Environment groups call on Duterte to end coal projects

fight vs coal
FIGHT VS COAL. Former Batangas City Councilor Kristine Balmes shared insights during the forum together with representatives of Piglas Pilipinas, on the struggles of fighting coal operations. Photo by AC Dimatatac

Piglas Pilipinas renew their calls to stop the proposed coal-fired power plant expansion project of JG Summit Holdings from 300-MW to 600-MW in Batangas

MANILA, Philippines (July 17, 2016) — Climate advocates are asking the Duterte administration to ban new coal-fired power projects and instead prioritize the national energy policy review that was launched by the Climate Change Commission (CCC) last month. 

Member groups of Piglas Pilipinas, a nationwide campaign for the Philippines to break free from fossil fuels, renewed their calls in light of the proposed coal-fired power plant expansion project of JG Summit Holdings from 300-MW to 600-MW in Batangas. The JG Summit is a holding company of the Gokongwei Group.

In the forum “Prospects for the Fight Against Dirty Energy Under the Duterte Administration,” they shared insights on the current anti-coal struggle in the Philippines.

Former Batangas City Councilor Kristine Balmes, who is also a member of the Lipa Archdiocesan Ministry for the Environment (AMEn), underlined the efforts of different sectors, including the Roman Catholic Church, in the ongoing struggles against coal projects.

“In Batangas City, a recent decision by the City Council has allowed the construction of a 600-megawatt coal plant near the Verde Island Passage, a center of marine biodiversity in the country and the world,” Balmes said.

“Despite this, the community as well as people from civil society and the Church, continue to be vigilant in its opposition against the project and has recently found an ally with the provincial governor who has vowed to oppose the project,” she said.

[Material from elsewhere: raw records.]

Mg$_{2}$ZnBN$_{3}$ (space group P6$_{3}$/mmc), -0.75% equibiaxial strain in (0001) by DFT-PBEsol -> cell volume per atom 12 Å3/atom
ordered AlTe$_{0.5}$Se$_{0.5}$ (space group P$\bar{6}$m2) by PET-OMat-S+D3(BJ) (machine-learned potential) -> cell volume per atom 27 Å3/atom
zinc-blende CuCl (space group F-43m) by PET-MAD-S 1.6 (machine-learned potential) -> modulus of rigidity (Hill average) 9.91 GPa, VRH Young's modulus 28.20 GPa, C11 67.95 GPa, C12 57.31 GPa, C44 15.02 GPa, isotropic Poisson ratio (VRH) 0.423; vs measured: shear modulus = 8.78 GPa (zincblende, Hill average from single-crystal stiffnesses, ultrasonic pulse), Young's modulus = 24.8 GPa, C11 = 45.5 GPa (cubic), C12 = 36.3 GPa (sphalerite), C44 = 15.7 GPa (cubic ZnS structure), Poisson's ratio = 0.396 (zincblende, Hill average from single-crystal stiffnesses, ultrasonic pulse)
PoPBr (space group P3m1) by PET-MAD-S 1.6+D3(BJ) (machine-learned potential) -> formation energy -0.1 eV atom⁻¹
Ag2CuAl4 (space group R-3m), on the lattice of Ni2CuAl4 by DFT (r2SCAN) -> D(E) averaged from about 0.2 eV below to about 0.2 eV above E$_{F}$ 0.147 states/eV per atom
carbon dioxide-I by HSE06+D3 (remark: doubtful) -> direction-averaged hole mass m$_{h}$ (harmonic mean) 5.114 m_0
Ru4IrPdGe2 (space group P-4m2) by hybrid DFT (HSE06) -> computed band-gap energy 0.0 eV
Sc$_{2}$TaCo (space group Imm2), -1% equibiaxial strain in (010) by DFT (r2SCAN) -> a-axis length 3.183 Å, b 4.762 Å, lattice parameter c 9.445 Å, mass density 7.652 g/cc, ⟨d$_{NN}$⟩ 2.592 Å, shortest Co nearest-neighbour distance 2.428 Å
VFeIrNi (space group Pmmm), -0.5% equibiaxial strain in (001) by DFT-PBEsol (remark: doubtful) -> D(E) averaged from about 0.2 eV below to about 0.2 eV above E$_{F}$ 0.616 states/eV per atom, ⟨v$_{F}$⟩ 3.257 10⁵ m/s, spin polarisation of the electronic states near the Fermi level -38.31 %, largest local spin magnetic moment μ$_{spin}$ 2.025 μB, ΔE vs. the undeformed cell 0.804 meV/atom, average in-plane stress (tensile positive) -1.932 GPa
CrMnO$_{2}$F$_{2}$ (space group Cmmm) by optB88-vdW+U -> largest local spin magnetic moment μ$_{spin}$ 3.863 μB
Ir5Pd (space group P4/mmm) by DFT (r2SCAN) -> mass density 20.52 g/cc, ⟨d$_{NN}$⟩ 2.698 Å, a-axis length 2.728 Å, lattice parameter c 11.61 Å, average Pd-site bond length (12 nearest neighbors) 2.761 Å
HfGa$_{12}$ (space group Fm$\bar{3}$m) by PET-OMAD-S (machine-learned potential) -> C11 29.60 GPa, C12 66.52 GPa, C44 21.20 GPa
Cu$_{2}$InBSe$_{4}$ (space group Ama2) by hybrid DFT (HSE06) -> computed band-gap energy 0.4 eV
SrZrO$_{3}$ (strontium zirconate) (space group Cmcm) by PET-OMAD-S (machine-learned potential) -> cell volume per atom 14 Å3/atom; vs measured: SrZrO3 (Pnma): volume = 13.79 Å³/atom (diffraction)
ordered W$_{0.5}$Mo$_{0.5}$S$_{0.5}$Te$_{1.25}$Se$_{0.25}$ (space group Cm), +3% equibiaxial strain in (001) by r²SCAN+D3(BJ) -> direction-averaged hole mass m$_{h}$ (harmonic mean) 1.156 m_0, ΔE vs. the undeformed cell 22.38 meV/atom, average in-plane stress (tensile positive) 4.981 GPa
RuCo3Ag (space group R3m), at 4 GPa by DFT (LDA) -> net magnetization 0.9 μB/atom
TlTaO$_{4}$ (space group P2/c) by DFT (r2SCAN) -> m$_{e}$* 0.67 m_0
Ba$_{2}$CaTcO$_{6}$ (space group I4/m) by DFT-PBEsol -> computed band-gap energy 0.0 eV
NbW$_{7}$ (space group P4/mmm), +3.6% axial strain in the [110] direction by hybrid DFT (HSE06) -> cell volume per atom 16 Å3/atom
TaWO$_{4}$ (space group Pmn2$_{1}$) by DFT-PBEsol -> D(E) averaged from about 0.4 eV below to about 0.4 eV above E$_{F}$ 0.377 states/eV per atom
ordered Hf$_{2}$In$_{0.5}$Ga$_{0.5}$C (space group R$\bar{3}$m) by hybrid DFT (HSE06) -> formation energy -0.8 eV atom⁻¹
Ta$_{2}$VCo$_{3}$ (space group P6$_{3}$/mmc) by DFT (r2SCAN) -> mass density 12.62 g/cc, ⟨d$_{NN}$⟩ 2.485 Å, a-axis length 4.865 Å, lattice parameter c 7.571 Å, average Co-site bond length (12 nearest neighbors) 2.602 Å
MgBeSnPbP$_{4}$ (space group Ama2) by PET-OMAD-S+D3(BJ) (machine-learned potential) -> formation energy -0.1 eV atom⁻¹
Kr (krypton) (space group Fm$\bar{3}$m), at 6 GPa by r²SCAN+D3(BJ) -> cell volume per atom 30 Å3/atom
Ca$_{2}$PdZn$_{2}$ (space group Immm) by PET-OMat-S (machine-learned potential) -> modulus of rigidity (Hill average) 19.72 GPa, VRH Young's modulus 52.15 GPa, isotropic Poisson ratio (VRH) 0.322, longitudinal sound velocity v$_{l}$ (polycrystalline) 4.007 km/s, transverse acoustic velocity v$_{T}$ in polycrystalline form 2.054 km/s, θ$_{D}$ from the mean sound velocity 242.5 K
MnFe5Tl4 (space group P4/mmm) by hybrid DFT (HSE06) (remark: doubtful: the cell isn't fully relaxed) -> D(E) averaged from about 0.2 eV below to about 0.2 eV above E$_{F}$ 0.432 states/eV per atom, spin polarisation of the electronic states near the Fermi level -26.17 %, largest local spin magnetic moment μ$_{spin}$ 3.950 μB
SiSSe (space group P2$_{1}$/c), +1% axial strain in the [001] direction by HSE06+D3 -> largest S–ligand distance in the first coordination shell 2.133 Å, average transverse strain -0.238 %
C$_{4}$H$_{10}$Se (space group P1), +1.5% equibiaxial strain in (010) by HSE06+D3 -> m$_{e}$* 1.04 m_0
Bi$_{2}$TeO$_{6}$ (space group Cmce), +1% axial strain in the [010] direction by hybrid DFT (HSE06) -> computed band-gap energy 2.8 eV
Ca$_{4}$ZnCu$_{5}$Ga$_{2}$ (space group Amm2) by PET-OMAD-S (machine-learned potential) -> incompressibility 63 GPa
Ti$_{2}$Si$_{3}$C$_{5}$ (space group I$\bar{4}$m2) by DFT-PBEsol -> cell volume per atom 11 Å3/atom
Y2Ru2O7 (space group Fd-3m), -2% biaxial strain in the (001) plane by DFT (r2SCAN) -> cell volume per atom 12 Å3/atom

Meanwhile, Ian Rivera of Philippine Movement for Climate Justice (PMCJ) noted that while there are 29 proposed power plants adding to the 15 already existing in the country, a number of significant developments have been achieved by the anti-coal resistance in the country.

The groups under Piglas Pilipinas are also hopeful that Environment Secretary Gina Lopez, being a pro-renewable energy advocate, will take action. The group calls on Lopez to support the direction of the CCC to subject coal projects for review under the new administration.

Private power generating companies have been moving to construct coal-fired power plants and expanding existing ones in many areas in Luzon, Visayas and Mindanao in the last 10-years.

In Iloilo alone, two new coal plants had become operational in 2010 and another one this 2016. All of these existing plants are up for expansion.

In Barangay Ingore in La Paz, Iloilo City, Panay Energy Development Corp. (PEDC) – a subsidiary of Global Business Power Corp. (GBPC) by tycoon George Ty of the Metrobank Group – will start the operation of its additional 150-MW from its existing 164-MW coal-fired power plant this July.

On the other hand, another coal-fired power plant in Iloilo Province has also become operational June this year.

Palm Concepcion Power Corp. (PCPC) has started operating its 135-MW coal plant located in Barangay Puntalis in the municipality of Concepcion.

PCPC is set to generate a combined capacity of 405-MW of coal. It is set to expand by adding two more generating plants at 135-MW capacity, each as part of its three phase plan for Iloilo.

The PCPC is a product of a joint venture between Jin Navitas Resource Inc. of the Rebisco Group and Palm Thermal Consolidated Holdings Corp., an owned subsidiary by A. Brown Company Inc. – a publicly listed company engaged in power generation and renewable energy, agribusiness and real estate.

Both coal-fired power plant constructions in Iloilo City and Concepcion were met with strong opposition from local environment groups, non-government organizations and faith based institutions, yet it was able to proceed after provincial and national leaders approved the projects.